Comparing drafts of Little House on the Prairie

Little House on the Prairie first draftI know there’s been some debate about the authorship of the Little House on the Prairie books and how involved Laura’s daughter Rose was in the revision / editing / writing process. Honestly I don’t need Laura to have written the series solo: I will always find them to be amazing books, in particular the beloved third book in the series. In the back of my 65th anniversary edition of Little House on the Prairie, there’s a rather light-weight essay by William Anderson, but what I found most interesting was a photograph of the first page of Laura’s hand-written draft of the book. Not to be too cruel to Laura’s writing impulse — and we all know that we aren’t supposed to judge our early drafts, right? — but this early draft is pretty bad: flat, cliched, and stylistically bland, and obsessed with the hair and eye color of her characters. While the published opening, in comparison, sparkles–the voice so much more authoritative and confident that you have to read on (in the published version, even the paragraph breaks seem expertly done — the dramatic one sentence second paragraph makes you sit up and pay attention). If Rose’s involvement allowed Laura’s original language and story to be transformed in such a way…well, I’m really glad Rose was involved.
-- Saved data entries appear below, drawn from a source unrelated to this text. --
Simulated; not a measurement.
{"formula": "MoPd14Cu", "space_group": "P4/mmm", "property": "plasma frequency and Fermi velocity", "method": {"name": "r²SCAN", "program": "The DFT code and BoltzTraP2 26.3.1", "known_error": "In our tests on 28 metals, its plasma frequencies missed the measured ones by 13% in the median and were mostly too high, most of all in the magnets Fe and FeSn, at 1.7 and 2.6 times the measured."}, "notes": ["The sums over the Fermi surface are at 300 K, without spin–orbit coupling. The plasma frequency is Drude's, unscreened. All electrons are taken to have one mean free path λ, which isn't calculated. Correlations that make electrons heavier are left out."], "caution": "Some of these results are doubtful; see the notes after them.", "values": {"plasma_frequency_eV": 3.49, "rms_fermi_velocity_1e5_m_per_s": 2.7, "resistivity_times_mean_free_path_1e-16_ohm_m2": 13.2, "lowest_plasma_frequency_eV": 2.81, "highest_plasma_frequency_eV": 3.78, "resistivity_times_mean_free_path_along_best_axis_1e-16_ohm_m2": 12.0, "resistivity_times_mean_free_path_along_worst_axis_1e-16_ohm_m2": 16.6}, "structure": {"cell": {"a": 5.531, "c": 7.7}, "sites": [["Mo", "1a", 0, 0, 0], ["Pd", "1b", 0, 0, 0.5], ["Pd", "1d", 0.5, 0.5, 0.5], ["Pd", "2e", 0, 0.5, 0.5], ["Pd", "2f", 0, 0.5, 0], ["Pd", "8r", 0.2487, 0.2487, 0.2413], ["Cu", "1c", 0.5, 0.5, 0]], "relaxed_in": "r²SCAN", "starting_structure": "a calculated one from the Alexandria database"}, "ground_state": {"method": "r²SCAN", "program": "dft", "energy_above_hull_meV_per_atom": 17, "magnetic_order": "none"}, "notes_on_the_results": {"notes": ["The plasma frequency is 3.78 eV in the ab plane and 2.81 along c, with a root mean square of 3.49. On their own k-mesh, these sums have 0.94 states per eV and atom at the Fermi level.", "The resistivity times λ is 12.0 × 10⁻¹⁶ Ω m² in the ab plane and 16.6 along c, with a harmonic mean of 13.2.", "A check of the slopes at some points suggests that the interpolation makes the plasma frequency about 5% too low."]}, "run_times": {"this_property": ["r²SCAN single point with band energies, 42 runs (16 atoms, 245 k-points): from 14 s (bands at 40 k-points) to 70 s (bands at 521 k-points) on 16 vCPUs, summing to 29 min.", "BoltzTraP2, band interpolation and Boltzmann transport, 5 runs (16 atoms, 19 bands): from 5 s (40 irreducible k-points) to 26 s (1,443 irreducible k-points) on 4 vCPUs (Intel Xeon), summing to 63 s.", "BoltzTraP2, band interpolation and Boltzmann transport, 2 runs (16 atoms, 19 bands): 88 s (3,825 irreducible k-points) and 9.1 min (10,421 irreducible k-points) on 32 vCPUs (AMD EPYC).", "Together these used 13 vCPU-hours."]}}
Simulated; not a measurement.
{"formula": "Au3NbSe4", "space_group": "P-43m", "property": "refractive index and optical absorption", "method": {"name": "r²SCAN+rVV10 by independent particles, moved to HSE06's gap, without excitons, local fields, phonons or spin–orbit coupling", "program": "dft", "known_error": "In our tests on 54 crystals with direct gaps over 1.2 eV, it missed the refractive index measured below the gap by 3% on average, while Abbe numbers were about a quarter too high, and absorption near the edge was often only half the measured."}, "notes": ["The onsets share the error of HSE06's gap. In our tests on 150 semiconductors to which it gave 1 to 4 eV, HSE06 missed the measured gap by 0.3 eV on average, and was up to about 1 eV too narrow in ionic ones."], "caution": "Some of these results are doubtful; see the notes after them.", "values": {"refractive_index_at_long_wavelengths": 2.88, "electronic_permittivity": 8.32, "refractive_index_at_589_nm": 3.38, "abbe_number": null, "onset_of_direct_absorption_at_1_per_μm_eV": 1.84, "onset_above_band_gap_eV": 0.51, "onset_of_direct_absorption_at_10_per_μm_eV": 2.48, "direct_absorption_at_589_nm_per_μm": 4.6, "efficiency_of_an_ideal_solar_cell_0.5_μm_thick_by_direct_absorption_percent": 17.2}, "structure": {"cell": {"a": 6}, "sites": [["Au", "3c", 0, 0.5, 0.5], ["Nb", "1b", 0.5, 0.5, 0.5], ["Se", "4e", 0.2578, 0.2578, 0.2578]], "relaxed_in": "r²SCAN+rVV10", "starting_structure": "a calculated one, made by putting other elements into a structure from the Materials Project or the Crystallography Open Database and relaxing it with the learned potential PET-OMat"}, "ground_state": {"method": "r²SCAN+rVV10", "program": "dft", "energy_above_hull_meV_per_atom": 106, "magnetic_order": "none"}, "notes_on_the_results": {"notes": ["Every transition is moved up by 0.71 eV, which makes the least direct gap 1.82 eV, as in HSE06. The band gap in HSE06 is 1.33 eV, and without phonons nothing is absorbed between the two.", "The transition across r²SCAN+rVV10's least direct gap, at Γ, is allowed: its Kane energy 2|p|²/m is 4.15 eV, as a mean over polarisations. That is summed over the 3 transitions within about 0.03 eV of the lowest.", "Up to 9 eV, the mean ε₂, smoothed by 0.1 eV, has peaks of 14 at 3.2 eV, 9.1 at 4.5 eV and 7.1 at 7.9 eV.", "Light of 589 nm lies above the direct gap, so the index there is the real part of a complex one, which we haven't tested and which can change fast with the wavelength. The index rises by 0.3033 from 656 to 486 nm, for an Abbe number of 7.8, which doesn't count, since the crystal absorbs at or near those wavelengths.", "Sunlight (AM1.5G) offers 35.3 mA/cm² above the band gap of 1.33 eV, of which a film 500 nm thick on a mirror, with no reflection at its front, absorbs 18.4 by direct transitions. With only the radiative loss of a perfect absorber with that gap, a film's efficiency would be 17.2%. With so indirect a gap a real film also absorbs with a phonon's help, as silicon does, and could be far more efficient.", "Spin–orbit coupling, which is left out, narrows the least direct gap by 0.21 eV, and may move the onsets by as much. The absorption at 589 nm could then be much stronger.", "The remaining notes are on the crystal's structure and ground state.", "At its size, the gap in r²SCAN+rVV10 is typically 20 to 40% too narrow, by our tests, and can be under half the real one."]}, "run_times": {"this_property": ["HSE06 single point with band energies (8 atoms, 5×5×5 k-mesh, bands at 4 k-points): 23 s on 16 vCPUs (Intel Xeon 6975P-C).", "r²SCAN+rVV10 single point with independent-particle optics (8 atoms, 256 k-points, 112 bands, k·p interpolation between the k-points): 51 s on 4 vCPUs (AMD EPYC).", "r²SCAN+rVV10 single point with independent-particle optics (8 atoms, 256 k-points, 1 k-point for the optics, 18 empty bands): 24 s on 4 vCPUs (AMD EPYC).", "Together these used 11 vCPU-minutes."]}}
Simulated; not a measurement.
{"formula": "Y3RhAu2In3", "space_group": "P-62m", "property": "Bader charges", "method": {"name": "r²SCAN, with Bader's analysis of the density", "program": "our DFT code", "known_error": "In our tests on over 100 crystals, our DFT code's and VASP's mean charges of an element differed by 0.01 e in the median, and by about 0.3 e at most, in perchlorates, where our DFT code's match a calculation with all the electrons."}, "notes": ["A Bader charge is not an oxidation state: in a salt it's usually smaller, and in an alloy it also counts how the atoms share the space.", "Our own script averages the atoms' charges, and gives any maximum of the density on a bond between two like atoms of a non-metal or metalloid to those atoms.", "Electrons between the atoms, as in an electride, count as an atom's unless the density has a maximum there.", "The values leave out spin–orbit coupling."], "values": {"mean_charges_e": {"Y": 1.73, "Rh": -1.32, "Au": -1.79, "In": -0.09}, "mean_basin_volumes_Å3": {"Y": 15.8, "Rh": 23.1, "Au": 30.1, "In": 23.0}}, "structure": {"cell": {"a": 7.698, "c": 3.895}, "sites": [["Y", "3f", 0.4018, 0, 0], ["Rh", "1a", 0, 0, 0], ["Au", "2d", "1/3", "2/3", 0.5], ["In", "3g", 0.7478, 0, 0.5]], "relaxed_in": "r²SCAN", "starting_structure": "a calculated one from the Open Quantum Materials Database"}, "ground_state": {"method": "r²SCAN", "program": "our DFT code", "energy_above_hull_meV_per_atom": 0, "magnetic_order": "none"}, "run_times": {"this_property": ["Our DFT code, r²SCAN single point with Bader charges (9 atoms, 637 k-points): 42 s on 4 vCPUs (AMD EPYC)."]}}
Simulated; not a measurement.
{"formula": "Ca3BiTe", "space_group": "Cmce", "property": "Bader charges", "method": {"name": "r²SCAN+rVV10, with Bader's analysis of the density", "program": "our DFT code", "known_error": "In our tests on over 100 crystals, our DFT code's and VASP's mean charges of an element differed by 0.01 e in the median, and by about 0.3 e at most, in perchlorates, where our DFT code's match a calculation with all the electrons."}, "notes": ["A Bader charge is not an oxidation state: in a salt it's usually smaller, and in an alloy it also counts how the atoms share the space.", "Our own script averages the atoms' charges, and gives any maximum of the density on a bond between two like atoms of a non-metal or metalloid to those atoms.", "The values leave out spin–orbit coupling.", "The remaining notes are on the crystal's structure and ground state.", "Without spin–orbit coupling, the gap in r²SCAN+rVV10 of a compound of Pb, Bi or Po can be far wider than the real one, as it is in PbTe and Bi₂Te₃."], "values": {"mean_charges_e": {"Ca": 1.34, "Bi": -2.04, "Te": -1.59}, "mean_basin_volumes_Å3": {"Ca": 16.6, "Bi": 58.9, "Te": 48.6}, "electrons_outside_the_atoms_per_formula_unit": 0.39}, "structure": {"cell": {"a": 13.375, "b": 11.396, "c": 8.55}, "sites": [["Ca", "8f", 0, 0.0767, 0.2186], ["Ca", "16g", 0.1506, 0.1507, 0.5862], ["Bi", "8e", 0.25, 0.0992, 0.25], ["Te", "8f", 0, 0.182, 0.883]], "relaxed_in": "r²SCAN+rVV10", "starting_structure": "a calculated one from the Alexandria database"}, "ground_state": {"method": "r²SCAN+rVV10", "program": "our DFT code", "energy_above_hull_meV_per_atom": 83, "magnetic_order": "none"}, "notes_on_the_results": {"notes": ["The density has maxima away from the nuclei, whose 0.39 electrons per formula unit belong to no atom.", "The basins leave out 3% of the cell, where the density is under 0.001 electrons per bohr³ or belongs to no atom."]}, "run_times": {"this_property": ["Our DFT code, r²SCAN+rVV10 single point with Bader charges (20 atoms, 72 k-points): 20 s on 16 vCPUs (AMD EPYC)."]}}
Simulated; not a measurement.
{"formula": "ZrIrSn", "space_group": "P-62c", "property": "relaxed structure and ground state", "method": {"name": "BEEF-vdW", "program": "VASP 6.6.1", "in_general": "The crystal is relaxed with density functional theory in VASP, a plane-wave PAW code, using BEEF-vdW, a nonlocal van der Waals functional that was trained on molecules, solids and surfaces, with spin. DFT starts from a learned potential's guess (PET-MAD or PET-OMat) where that lies near the starting structure, and from the starting structure too where the guess goes far. A few collinear magnetic orders are tried wherever a moment survives, and the relaxation keeps the starting symmetry unless such an order lowers it. All this is at 0 K, for perfectly ordered crystals, without zero-point energy, spin–orbit coupling or a Hubbard U. VASP gives the energies, forces and stresses, and our own optimiser moves the atoms and the cell, with the stress corrected for the finite cutoff."}, "values": {"volume_Å3_per_atom": 19.58, "density_g_per_cm3": 11.37, "formation_energy_eV_per_atom": -0.71, "band_gap_eV": 0.0, "magnetic_order": "none"}, "structure": {"cell": {"a": 7.421, "c": 7.389}, "sites": [["Zr", "6h", 0.0201, 0.4051, 0.25], ["Ir", "2b", 0, 0, 0.25], ["Ir", "4f", "1/3", "2/3", 0.5381], ["Sn", "6g", 0.729, 0, 0]], "relaxed_in": "BEEF-vdW", "starting_structure": "a calculated one from the Materials Project", "before_relaxation": {"space_group": "P-62c", "cell": {"a": 7.352, "c": 7.406}, "sites": [["Zr", "6h", 0.0189, 0.4045, 0.25], ["Ir", "2b", 0, 0, 0.25], ["Ir", "4f", "1/3", "2/3", 0.5385], ["Sn", "6g", 0.7296, 0, 0]]}}, "notes_on_the_results": {"notes": ["Relaxed ZrIrSn: space group P-62c, 18 atoms in the primitive cell, 19.58 Å³ per atom, 11.37 g/cm³", "Neighbours: Zr has 5 Ir (2 at 2.87, 1 at 2.93 and 2 at 3.03 Å), 6 Sn (2 at 3.09, 2 at 3.12 and 2 at 3.26 Å) and 4 Zr (2 at 3.70 and 2 at 3.74 Å). Ir1 has 6 Sn at 2.73 Å and 3 Zr at 2.93 Å. Ir2 has 3 Sn at 2.75 Å, 6 Zr (3 at 2.87 and 3 at 3.03 Å) and 1 Ir at 3.13 Å. Sn has 4 Ir (2 at 2.73 and 2 at 2.75 Å) and 6 Zr (2 at 3.09, 2 at 3.12 and 2 at 3.26 Å). The shortest Sn–Sn distance is 3.48 Å.", "Formation energy: −0.710 eV per atom, from hcp Zr (space group P6_3/mmc), fcc Ir (space group Fm-3m) and grey Sn (space group Fd-3m).", "Magnetism: no moments. No lower state came from starting with parallel spins.", "Band gap (BEEF-vdW): none, so it is a metal. The density of states at the Fermi level, averaged over about 0.1 eV, is 0.47 per eV per atom."]}, "run_times": {"this_calculation": ["The learned potential PET-MAD, first guess at the structure, which DFT may not use (18 atoms): 11 s on 4 vCPUs (AMD EPYC).", "VASP, BEEF-vdW single point, 4 runs (18 atoms): from 69 s (3×3×3 k-mesh, spin-polarised, light settings) to 4.6 min (162 k-points) on 32 vCPUs, summing to 11 min.", "The learned potential PET-OMat, finite-difference Hessian to precondition DFT's relaxation (18 atoms): 15 s on 4 vCPUs (AMD EPYC).", "VASP, BEEF-vdW relaxation (18 atoms, 4×4×4 k-mesh, 4 steps): 7.4 min on 32 vCPUs (Intel Xeon).", "VASP, BEEF-vdW single point with band energies (18 atoms, 162 k-points, bands at 56 k-points): 14 min on 32 vCPUs (AMD EPYC).", "Together these used 17 vCPU-hours."]}}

Here are the two versions. 

transcribed from Laura’s hand-written draft of Little House on the Prairie

Chapter one, going in. “A white-topped, covered wagon, drawn by two black ponies moved slowly across the prairie in Southern Kansas. A brindle bulldog trotted in the shade underneath. A man and woman sat on the spring-seat at the very front of the wagon. The man was driving, his bright, blue eyes looking ahead along the wagon trail, his brown beard blowing in the wind.

The woman sat quietly, her hands folded in her lap, her face nearly hidden by her sunbonnet, her cool gray eyes looking straight ahead.

A bed was made up across the back of the wagon and two little girls sat there. The sides of the wagon cover were rolled up and the prairie wind blew on them reddening their cheeks and blowing their hair every which way. The littlest girl had dark blue eyes and her hair was brown with reddish gleams like the beard of the man ahead, but the eyes of the older girl were a very light blue and her hair was golden in the sunshine.

The little girls were cool and comfortable but they were tired of riding in the wagon and….”

 

The published opening to Little House on the Prairie

Chapter one, Going west.

“A long time ago, when all the grandfathers and grandmothers of today were little boys and little girls or very small babies, or perhaps not even born, Pa and Ma and Mary and Laura and Baby Carrie left their little house in the Big Woods of Wisconsin. They drove away and left it lonely and empty in the clearing among the big trees, and they never saw that little house again.

They were going to the Indian country.

Pa said there were too many people in the Big Woods now. Quite often Laura ‘heard the ringing thud of an ax which was not Pa’s ax, or the echo of a shot that did not come from his gun. The path that went by the little house had become a road. Almost every day Laura and Mary stopped their playing and stared in surprise at a wagon slowly creaking by on that road.